Initial 2025 production guidance is set at 120-140
kboepd. This includes:
• Seplat Onshore: 48-56 kboepd. mid-point delivers 7% growth on
2024. Production in 2025 is set to benefit from well stock
delivered in 2024, plus contribution from ANOH from 2H25, Sapele
Gas Plant and Abiala through the year. We also see growth on OML 53
oil given resumption of 24-hour operations on TNP.

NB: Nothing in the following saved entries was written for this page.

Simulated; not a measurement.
{"formula": "La2IrPd3Sn4", "space_group": "P-4m2", "property": "relaxed structure and formation energy", "method": {"name": "r²SCAN", "program": "dft", "known_error": "On alloys and other crystals with few anions or none in our tests, it missed measured formation enthalpies by 0.05 eV per atom and volumes by 1.5% on average. Its competing phases and elements may have used any of our builds. Put on one zero, their energies agreed within 0.13 meV per atom in nine of ten, but about one magnetic run in fifty ended in another state."}, "notes": ["A learned potential took the relaxation's first steps, and DFT finished it. No distortion of lower symmetry was looked for, except any that an order of spins or orbitals brings, so the crystal may be unstable against one.", "The values with spin–orbit coupling rest on a further run, with no atom moved. All the others leave it out.", "The hull is built from a list of measured and predicted phases of these elements, in the same method. Most of those were relaxed by a learned potential and then loosely by DFT, which in a few left the potential's cell as it was.", "In our tests the cohesive energies of 22 transition metals missed by 0.4 eV per atom on average, and a compound carries its elements' errors in proportion.", "The states at the Fermi level are averaged over about 0.1 eV.", "A label such as Pd1 counts that element's sites, in the structure's order.", "The formation energy is relative to double hcp La, fcc Ir, fcc Pd (ferromagnetic in r²SCAN, unlike the real metal; the moments lower that metal by about 10 meV per Pd atom) and grey Sn.", "Our list of phases has no other structure of this formula, so none was compared.", "r²SCAN puts grey tin, the reference for Sn, about 0.1 eV per atom too far below white tin, the metal (against the real difference in Mehl et al., arXiv:2010.07168). So a metal's formation energy can be about 0.1 eV too high for each Sn atom, as our fit to measured intermetallics also finds, with a wide scatter. That changes its energy above the hull only where elemental Sn is a competing phase."], "values": {"formation_energy_eV_per_atom": -0.797, "energy_above_hull_meV_per_atom": 29, "cohesive_energy_eV_per_atom": 4.83, "band_gap_eV": 0.0, "states_at_fermi_level_per_eV_per_atom": 0.54, "unenhanced_sommerfeld_coefficient_mJ_per_K2_per_mol_of_atoms": 1.26, "density_g_per_cm3": 9.32, "volume_Å3_per_atom": 22.53, "magnetic_order": "none", "formation_energy_with_spin_orbit_eV_per_atom": -0.794, "band_gap_with_spin_orbit_eV": 0.0, "states_at_fermi_level_with_spin_orbit_per_eV_per_atom": 0.54, "dimensions_of_bonding": 3, "is_polar": false, "nearest_neighbours_Å": {"Pd–Sn": 2.61, "Ir–Sn": 2.66, "La–Ir": 3.47}, "neighbours": {"La": "2 Ir at 3.47 Å, 6 Pd (2 at 3.47 and 4 at 3.51 Å) and 8 Sn (4 at 3.48 and 4 at 3.59 Å) [1 more Sn at 3.95 Å]", "Ir": "4 Sn at 2.66 Å, 4 Pd at 3.24 Å and 4 La at 3.47 Å", "Pd1": "4 Sn at 2.66 Å, 4 Ir at 3.24 Å and 4 La at 3.47 Å", "Pd2": "5 Sn (1 at 2.61 and 4 at 2.69 Å) and 4 La at 3.51 Å", "Sn1 and Sn2": "4 Pd at 2.69 Å, 4 Sn at 3.24 Å and 4 La at 3.59 Å [distorted cuboctahedron]", "Sn3": "3 Pd (1 at 2.61 and 2 at 2.66 Å), 2 Ir at 2.66 Å and 4 La at 3.48 Å [1 more La at 3.95 Å]"}, "lowest_mixture_of_other_formulas": [{"formula": "LaPd2Sn2", "space_group": "P4/nmm", "share_of_atoms": 0.5, "formation_energy_eV_per_atom": -0.861, "structure_is_by_analogy": true}, {"formula": "LaIrPdSn2", "space_group": "P2_1/m", "share_of_atoms": 0.5, "formation_energy_eV_per_atom": -0.792, "structure_is_from": "OQMD"}], "energy_above_that_mixture_meV_per_atom": 29}, "structure": {"cell": {"a": 4.579, "c": 10.744}, "sites": [["La", "2g", 0, 0.5, 0.2428], ["Ir", "1a", 0, 0, 0], ["Pd", "1b", 0.5, 0.5, 0], ["Pd", "2g", 0, 0.5, 0.6314], ["Sn", "1c", 0.5, 0.5, 0.5], ["Sn", "1d", 0, 0, 0.5], ["Sn", "2g", 0, 0.5, 0.8747]], "relaxed_in": "r²SCAN", "before_relaxation": {"source": "a calculated one from the Alexandria database", "space_group": "P-4m2", "cell": {"a": 4.606, "c": 10.802}, "sites": [["La", "2g", 0, 0.5, 0.2405], ["Ir", "1a", 0, 0, 0], ["Pd", "1b", 0.5, 0.5, 0], ["Pd", "2g", 0, 0.5, 0.6325], ["Sn", "1c", 0.5, 0.5, 0.5], ["Sn", "1d", 0, 0, 0.5], ["Sn", "2g", 0, 0.5, 0.8747]]}}, "notes_on_the_results": {"notes": ["No lower state came from starting with parallel or opposed spins."]}, "run_times": {"relaxation_and_ground_state": ["The learned potential PET-MAD, first guess at the structure, which DFT may not use (10 atoms): 11 s on 4 vCPUs (AMD EPYC).", "r²SCAN single point, 8 runs: from 13 s (10 atoms, 144 k-points, light settings) to 59 s (20 atoms, 72 k-points, spin-polarised, light settings) on 4 vCPUs (AMD EPYC), summing to 4.1 min.", "r²SCAN single point (20 atoms, 72 k-points, spin-polarised, light settings): 24 s on 16 vCPUs (AMD EPYC).", "r²SCAN relaxation (10 atoms, 192 k-points, 6 steps): 14 s on 16 vCPUs (AMD EPYC).", "r²SCAN single point with band energies (10 atoms, 196 k-points, bands at 121 k-points): 17 s on 16 vCPUs (AMD EPYC).", "r²SCAN single point with density of states (10 atoms, 147 k-points, 1,176-point k-mesh for the density of states): 14 s on 16 vCPUs (AMD EPYC).", "r²SCAN+SOC single point with density of states (10 atoms, 147 k-points, 1,176-point k-mesh for the density of states): 46 s on 16 vCPUs (AMD EPYC).", "Together these used 48 vCPU-minutes."]}}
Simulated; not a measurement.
{"formula": "BaCu2Sn2", "space_group": "P4/nmm", "property": "optical response and colour of a metal", "method": {"name": "r²SCAN", "program": "dft", "known_error": "In our tests on 21 metals, its reflectance near 633 nm missed the measured one by 4 percentage points in the median, but by 19 to 28 in copper, TiN and AuAl₂, and in an earlier test by 38 in VN."}, "notes": ["The spectrum is that of independent particles, without local fields or spin–orbit coupling. The free electrons' damping isn't calculated, but taken as 0.1 eV. The transitions between bands are smeared by 0.1 eV, and their lifetimes, which would smooth peaks and dips, are left out.", "A reflectance is a flat surface's at normal incidence, and the colour is that of its mirror reflection in daylight. They and ε are means over polarisations. The film is free-standing and has that mean ε, and the sunlight is AM1.5G. The sphere is far smaller than the wavelength, and a value for a range is a mean over photon energy. The dip is the lowest clear local minimum from 390 to 750 nm, and its place is only rough.", "r²SCAN puts the filled d bands of Cu too high, so any transitions from them begin too low, in a true metal by some tenths of an eV.", "The lowest plasmon is taken as the first energy at which ε₁ rises through zero with an ε₂ under 2, or under 5 if that zero is sharp. The strongest peak of energy loss can lie far higher. Over 8 eV ε₁ often grazes zero, so the plasmon can be many eV wide, and another zero could have counted. Its energy hasn't been tested against measurement."], "caution": "The crystal's structure or ground state is in some doubt; see the notes after the results.", "structure": {"origin_choice": 2, "cell": {"a": 4.64, "c": 10.922}, "sites": [["Ba", "2c", 0.25, 0.25, 0.2422], ["Cu", "2a", 0.75, 0.25, 0], ["Cu", "2c", 0.25, 0.25, 0.6313], ["Sn", "2b", 0.75, 0.25, 0.5], ["Sn", "2c", 0.25, 0.25, 0.8813]], "relaxed_in": "r²SCAN", "starting_structure": "a calculated one from the Open Quantum Materials Database"}, "values": {"unscreened_plasma_energy_of_free_electrons_eV": 5.07, "least_unscreened_plasma_energy_over_polarisations_eV": 3.69, "polarisation_of_plasmon_and_onset": "across c", "lowest_plasmon_eV": 11.86, "interband_onset_eV": null, "reflectance_percent": {"450 nm": 42, "550 nm": 40, "633 nm": 55, "650 nm": 57}, "permittivity_at_633_nm": {"ε1": -5.2, "ε2": 9.2}, "dip_in_reflectance": {"wavelength_nm": 520, "reflectance_percent": 37}, "interband_ε2": {"0.5 eV": 36, "0.75 eV": 23, "1 eV": 19, "1.25 eV": 22, "1.5 eV": 18, "2 eV": 8.6, "3 eV": 12, "5 eV": 5.8}, "plasmonic_quality_−ε1/ε2_at_633_nm": 0.56, "colour_CIELAB": {"L*": 71, "a*": 12, "b*": 3, "C*": 12}, "sunlight_absorbed_by_an_opaque_piece_percent": 41, "daylight_through_a_10_nm_film_percent": 46, "width_of_hyperbolic_range_eV": 0.0, "absorption_of_a_small_sphere_in_water_um2_per_um3": {"400 to 700 nm": 22, "700 to 1350 nm": 7.0}, "mean_interband_ε2_from_800_to_2500_nm": 22}, "ground_state": {"method": "r²SCAN", "program": "dft", "energy_above_hull_meV_per_atom": 65, "magnetic_order": "none"}, "notes_on_the_results": {"notes": ["The free electrons' plasma energy is 5.07 eV (5.6 across c and 3.7 along c). The plasmon is given for light polarised across c, where the crystal conducts best. That polarisation's ε₁ first rises through zero at 2.37 eV, but with an ε₂ of 8.7 that is too damped to count as a plasmon. The lowest zero that is sharp, or has little loss, is the plasmon at 11.86 eV.", "Up to 8 eV, the mean ε₂ of the transitions between bands has a local peak of 12 at 3.1 eV. For light polarised across c, the ε₂ of the transitions between bands is already over 1 at 0.3 eV, the lowest energy that is looked at, so no onset is given. A clear window, in which it stays under 1 just above the plasmon, is looked for only where the plasmon lies under 5 eV.", "At 633 nm, by axis, ε is −7.1 + 10i across c and −1.4 + 7.5i along c. Depending on the polarisation, it reflects 61% across c and 42% along c, a contrast of 19 points.", "Between 0.5 and 5 eV, a small sphere of it in water absorbs with its most prominent peak at 2.20 eV, where its cross-section for each volume is 27 μm² per μm³ and ε is −3.3 + 8.2i for the polarisation that absorbs most. By 5 eV that cross-section has risen further, to 92. The sphere's plasmon needs ε₁ near −3.5 and a small ε₂.", "From 2.77 eV to 4.07 eV, ε₁ is negative for one polarisation and positive for another, and that is the widest of several such stretches. But to count as hyperbolic it has to be larger in size than ε₂ in both, and no such range is 0.05 eV wide. Within that stretch it comes nearest at 3.88 eV, where ε is −2.8 + 9.1i across c and 2.2 + 10i along c.", "The remaining notes are on the crystal's structure and ground state.", "Another structure of this formula, one built by analogy with a form of SrCu₂Sn₂, in space group C2/m, lies 30 meV per atom below the crystal."]}, "run_times": {"this_property": ["r²SCAN single point with independent-particle optics (10 atoms, 256 k-points, 128-point k-mesh for the optics, 154 bands, k·p interpolation between the k-points): 2.7 min on 4 vCPUs (Intel Xeon)."]}}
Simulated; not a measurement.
{"material": "amorphous Si₈₀Al₂₀ oxide", "nominal_atomic_percent": {"Al": 6.9, "O": 65.52, "Si": 27.59}, "how_its_cells_were_made": "The learned potential PET-MAD-S 1.6 cooled 6 melts of about 100 atoms (starting temperature 4100 to 4400 K) at 90 to 97 K/ps, with its pressure corrected to DFT's, to 45% of their starting temperature, and then to 300 K in a few ps. VASP, in r²SCAN+rVV10 without spin, then relaxed each glass's atoms and volume at 0 K. Springs kept the hot anions from pairing. So fast a quench leaves more disorder than a real glass has, and the composition may really crystallise or unmix.", "cell": "Number 5 of 6. One cell's values scatter about the glass's.", "atoms_in_the_cell": {"Al": 6, "O": 65, "Si": 28}, "structure": {"method": "A learned potential's quench, last relaxed in r²SCAN+rVV10 by our DFT code.", "cubic_cell_side_angstrom": 11.166, "positions_angstrom": {"Al": [[1.28, 3.81, 8.93], [0.96, 9.56, 9.41], [0.45, 1.13, 8.75], [1.18, 5.16, 11.14], [7.68, 1.33, 6.44], [7.6, 9.73, 6.82]], "O": [[1.28, 6.78, 0.54], [0.3, 3.85, 0.61], [9.28, 6.59, 4.18], [2.27, 3.43, 3.56], [10.79, 2.7, 8.94], [8.87, 7.55, 1.73], [6.53, 9.08, 5.66], [2.71, 0.49, 11.15], [4.05, 2.66, 10.73], [3.38, 7.99, 1.64], [11.01, 10.74, 4.84], [4.42, 10.29, 7.2], [9.81, 6.57, 7.69], [1.72, 9.29, 11.11], [5.55, 4.17, 0.77], [4.23, 4.59, 6.15], [2.59, 8.64, 6.54], [4.72, 5.38, 10.1], [11.01, 2.61, 2.88], [9.16, 9.2, 3.79], [8.91, 4.51, 8.97], [0.28, 7.73, 5.84], [8.9, 0.26, 0.41], [2.12, 8.26, 3.97], [5.75, 10.02, 9.56], [9.43, 8.98, 6.42], [7.02, 3.39, 2.86], [5.03, 6.97, 5.15], [0.01, 0.54, 7.22], [1.96, 1.99, 9.16], [0.77, 2.09, 5.23], [3.46, 6.31, 7.95], [1.86, 4.21, 7.36], [2.13, 10.41, 8.49], [2.62, 10.3, 2.32], [3.33, 7.62, 10.16], [8.29, 2.09, 9.86], [9.81, 4.89, 2.36], [2.44, 4.46, 10.15], [7.41, 8.37, 10.86], [4.65, 9.1, 3.7], [0.09, 8.51, 8.42], [6.7, 1.74, 0.88], [4.53, 2.59, 2.49], [2.23, 0.01, 5.94], [6.9, 2.21, 5.21], [8.47, 11.03, 5.73], [6.71, 0.19, 7.48], [9.13, 2.75, 1.05], [7.76, 8.92, 8.33], [2.31, 6.18, 5.63], [5.66, 7.48, 8.97], [0.32, 11.05, 1.2], [9.39, 6.7, 10.38], [0.11, 4.65, 4.52], [4.33, 5.05, 3.53], [6.95, 7.75, 3.47], [8.85, 3.95, 4.65], [0.22, 5.27, 9.49], [11.08, 11.0, 9.88], [10.0, 9.11, 0.01], [4.43, 0.98, 8.97], [6.52, 4.85, 4.99], [8.7, 2.34, 7.35], [3.1, 4.56, 1.29]], "Si": [[10.5, 7.92, 7.14], [9.6, 10.01, 5.09], [9.88, 5.79, 9.13], [0.76, 3.21, 4.08], [1.89, 10.68, 0.95], [4.06, 4.26, 11.08], [7.29, 3.55, 4.44], [10.37, 3.52, 1.69], [8.89, 7.91, 0.16], [3.55, 3.89, 2.72], [2.83, 10.14, 7.04], [3.23, 8.91, 2.98], [9.14, 2.92, 8.75], [5.81, 8.25, 4.53], [5.34, 10.99, 8.33], [5.01, 5.37, 4.96], [6.66, 8.66, 9.45], [1.85, 7.7, 5.47], [8.55, 7.75, 3.29], [2.47, 7.79, 0.33], [3.3, 1.5, 10.0], [10.28, 10.68, 0.16], [8.19, 1.73, 0.27], [4.31, 6.66, 9.26], [0.72, 0.59, 5.79], [9.79, 5.07, 3.97], [5.96, 2.95, 1.73], [2.92, 5.27, 6.83]]}}, "density": {"method": "The volume that VASP's r²SCAN+rVV10 gave after the learned potential's quench.", "known_error": "It was 4% from the measured density (root mean square) in 45 oxide glasses and dense films.", "g_per_cm3": 2.37}, "thermal_conductivity": {"method": "Calculated by the harmonic theory of Allen and Feldman, in r²SCAN+rVV10 without spin, by our plane-wave PAW DFT code. That relaxed the cell's atoms again at its volume, to 0.003 eV/Å, and found its force constants by perturbation theory, at 500 eV and Γ. They were interpolated to 4×4×4 wavevectors, with the long-ranged forces of the Born charges. A mode's diffusivity sums its couplings to the others by the heat flux, and we gave that sum's delta function a Gaussian's standard deviation of 1.5 meV, which is four spacings of the lower half of the modes. The modes have Bose–Einstein statistics, and the structure is frozen at every temperature. Anharmonicity, the long free paths of sound waves, any electrons' heat and a film's interfaces are left out.", "known_error": "It usually reads low, and it failed its check on films. For about 55 bulk oxide glasses at room temperature, it gave a median 0.8 of the measured value, and 0.65 to 1.1 for eight in ten. About a quarter of those were measured as diffusivities, which we multiplied by our own heat capacities. For 19 oxide and nitride films the median was 0.8 too, but that range was 0.5 to 1.6, and it predicted the changes between one laboratory's films no better than assuming none. In–Zn and In–Ga–Zn oxides read 0.45 to 0.75, and no oxide of Hf or Zr could be checked. Other temperatures are nearly unchecked, and the cold values can be much lower still, as Si₃N₄'s was at 100 K.", "at_300_k_w_per_m_k": 0.971, "along_x_y_and_z_at_300_k_w_per_m_k": [0.975, 0.937, 1.0], "by_temperature_w_per_m_k": {"100 K": 0.464, "150 K": 0.657, "200 K": 0.794, "250 K": 0.895, "300 K": 0.971, "400 K": 1.08, "500 K": 1.14, "600 K": 1.19}}, "dielectric_response": {"method": "Perturbation theory in r²SCAN+rVV10 by our DFT code, on a shifted 2×2×2 mesh, with the ions' part from the harmonic modes at Γ. One soft mode can dominate that part in a cell.", "known_error": "These weren't themselves checked against measurements. In 356 oxide cells both constants were a median 2% above those of a method in VASP, whose static constant erred by about 25% against measured oxides. That one was 1.6 to 1.8 times too high for five of nine films with much La or Zr, and only 0.4 to 0.6 of the four highest measured constants, those of Nb₂O₅, SrTa₂O₆, LaLuO₃ and a bismuth borate.", "electronic_dielectric_constant": 2.24, "static_dielectric_constant": 4.69, "mean_born_charges_e": {"Al": 2.71, "O": -1.64, "Si": 3.23}}, "run_times": ["r²SCAN+rVV10 relaxation, perturbation theory with a field and Allen–Feldman sums in our DFT code (99 atoms): 404 s on 16 vCPUs (AMD EPYC)."]}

• SEPNU: 72-84 kboepd. mid-point delivers 12% growth on 2024. We
are targeting growth from restoration of idle wells, investment in
improving reliability of the NGL facilities and other activities
which will improve uptime and provide the basis for longer term
growth plans.
Capex guidance
Working interest capital expenditure for 2025 is expected to
be in the range of $260-$320 million.
• Seplat Onshore: $180-220 million. Key focus is new well stock
to offset natural decline
•
Program includes drilling 13 new wells: OMLs 4, 38
& 41: Seven, OML 53: Two, OML 40: Four. Of these, 9 are oil
wells and 4 are gas wells
•
Completion of the second MRU at the Sapele
IGP
•
Delivery of Oben, Amukpe, Sapele & Ohaji
flares out projects
• SEPNU: $80-100 million. Key focus on capital projects and long
term planning to improve reliability, uptime and safety
•
Installation of the Inlet Gas Exchanger on the
East Area Project (EAP) NGL facility
•
Long lead items for 2026+ drilling
program
Opex guidance
Unit operating costs for the Company are expected be in the
range of $14.0-15.0/boe. This
increase in unit operating costs versus prior years reflects
increased investment in O&M activities across our offshore
assets, mainly re-opening previously shut-in wells. Our expectation
is that unit opex will moderate post 2025 as production grows and
as investment pivots towards capital projects. In 2025 the major
cost items are:
• Contracting two barges to operate across the offshore license
area from early 2Q 2025, one targeting integrity works and the
other working on idle wells, targeting 20+ wells in
2025.
.
The primary goal of the 2025 opex
plan is to increase reliability and integrity offshore which will
set a solid foundation from which to grow production over time. Due
to the nature of the installed infrastructure offshore, the 2025
plan necessitates partial asset shut-downs, particularly in 2Q and
3Q 2025.
Sustainability
Our ESG (Environmental, Social, and
Governance) performance and 2025 targets reflect our continued
emphasis on ESG measurement and reporting. In line with our climate
strategy, which includes a commitment to achieving carbon
neutrality by 2050, our immediate priority is to eliminate routine
flares across our onshore assets by the end of 2025. This is a
major project covering multiple production locations, completion is
planned for 2H 2025 and will align our commitment to environmental
sustainability and regulatory compliance. This initiative will
significantly reduce our carbon intensity and contribute to our
broader sustainability objectives.
We recognise the importance of the
sustainability of our evacuation options and strive to bolster
security measures along our evacuation routes to safeguard our
operations. These initiatives are geared towards maximising the
volume of oil sales and revenue for the Company, highlighting our
commitment to operational efficiency and financial sustainability.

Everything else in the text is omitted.